Rose Lewinstein’s new play, co-produced by the Orange Tree with English Touring Theatre, is a complex one-act piece with many points to make about gender politics, climate change, corporate greed, sexual power, and identity.

We first meet Leila (Charlotte Randle) and John (Mike Noble) in a luxury hotel room, which could be placed anywhere. There’s a double bed, a TV, a minibar, a large window with a view, a mirror, a door. She’s staying there for a conference, he works on the staff. There’s been some kind of altercation, and he’s stayed the night.
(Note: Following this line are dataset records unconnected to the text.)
Ga2SrSi2O8 feldspar by DFT (r2SCAN) -> volume per atom 14 Å³ per atom [observed: volume 13.97 Å³/atom (diffraction)]
monoclinic GaIrLa2 in P21/m by r²SCAN+rVV10 -> volume per atom 26 Å³ per atom
epsilon-Fe3Ge by DFT (r2SCAN) -> volume per atom 12 Å³ per atom [observed: volume 12.21 Å³/atom (diffraction)]
Hf3Cu2Ge3 in Cmcm by DFT (r2SCAN) -> volume per atom 16 Å³ per atom
orthorhombic SnZnMgO4 in Imma by DFT (r2SCAN) -> volume per atom 11 Å³ per atom
tetragonal OsSn8Hf7F48 in I4/mmm by r²SCAN0 -> volume per atom 21 Å³ per atom
rhombohedral Ir2NiSc4 in R-3m by DFT (r2SCAN) -> volume per atom 18 Å³ per atom
Cs8K8Pb15RhCl48 in P-1 by r²SCAN+rVV10 -> volume per atom 32 Å³ per atom
orthorhombic YSeI in Pmmn by r²SCAN+rVV10 -> volume per atom 35 Å³ per atom
monoclinic ZnLiKP2O7 in P21/c by DFT (r2SCAN) -> volume per atom 13 Å³ per atom [observed: ZnLiKP2O7 (Pmc21): volume 13.45 Å³/atom (diffraction)]
monoclinic ordered BeGeAs0.5P1.5 in C2 by r²SCANh -> volume per atom 18 Å³ per atom
Fe2V4O13 in P21/c by r²SCAN+U -> volume per atom 15 Å³ per atom [observed: volume 14.63 Å³/atom (153 K, diffraction)]
orthorhombic Hf2LiN3 in Immm by DFT (r2SCAN) -> volume per atom 11 Å³ per atom
tetragonal Zn2GeS4 in I-42m by DFT (r2SCAN) -> volume per atom 21 Å³ per atom
monoclinic Mg3SeS2 in Cc by DFT (r2SCAN) -> volume per atom 24 Å³ per atom
Mg4HgS5 in Cmc21 by r²SCAN+rVV10 -> volume per atom 23 Å³ per atom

{"compound": "Sc2InAlN4", "space_group": "C2/m", "system": "(010) surface, 4.8 Å film", "method": "DFT (PBE)", "electron affinity [eV]": 3.56}
{"compound": "diamond-cubic Sn", "system": "(110) slab, H-passivated thin film, t = 4.7 Å", "method": "DFT (LDA)", "electron affinity [eV]": 3.71}
{"compound": "AgBaAs", "space_group": "P6₃/mmc", "system": "(112̄0) slab, 4.5 Å thin film", "method": "optB88-vdW", "electron affinity [eV]": 2.84}
{"compound": "Cs₂BrI", "space_group": "P4/mmm", "system": "(110) slab, 12.4 Å thin film", "method": "HSE06@PBE", "electron affinity [eV]": 1.24}
{"compound": "SiSe₂", "space_group": "I4̄2d", "system": "(110) slab, 8.0 Å thin film", "method": "PBE+D3", "electron affinity [eV]": 4.20}
{"compound": "AlBNP", "space_group": "P3m1", "system": "(112̄0) slab, 6.3 Å thin film", "method": "DFT (r2SCAN)", "electron affinity [eV]": 3.18}
{"compound": "γ-CuCl", "system": "(110) slab, 9.4 Å thin film", "method": "DFT (PBEsol)", "electron affinity [eV]": 4.19}
{"compound": "B₂AlN₃", "space_group": "I4̄m2", "system": "(100) slab, 4.1 Å thin film", "method": "PBE0@PBE", "electron affinity [eV]": 4.44}
{"compound": "AgBiSCl2", "space_group": "Cmcm", "system": "(100) surface, 4.0 Å film", "method": "DFT (PBE)", "electron affinity [eV]": 4.55}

Charlotte Randle and Mike Noble in Cougar. Photo credit The Other Richard.
Charlotte Randle and Mike Noble in Cougar. Photo credit The Other Richard.

With very short scenes punctuated by stage lights off and on, we follow the progress of the relationship between these two through a succession of identikit rooms across the globe, as John becomes Leila’s paid pet, with the agreement that outside of planes and rooms, they do not communicate, and little personal information is ever shared – we know he lives in Acton, she in Richmond, but little else.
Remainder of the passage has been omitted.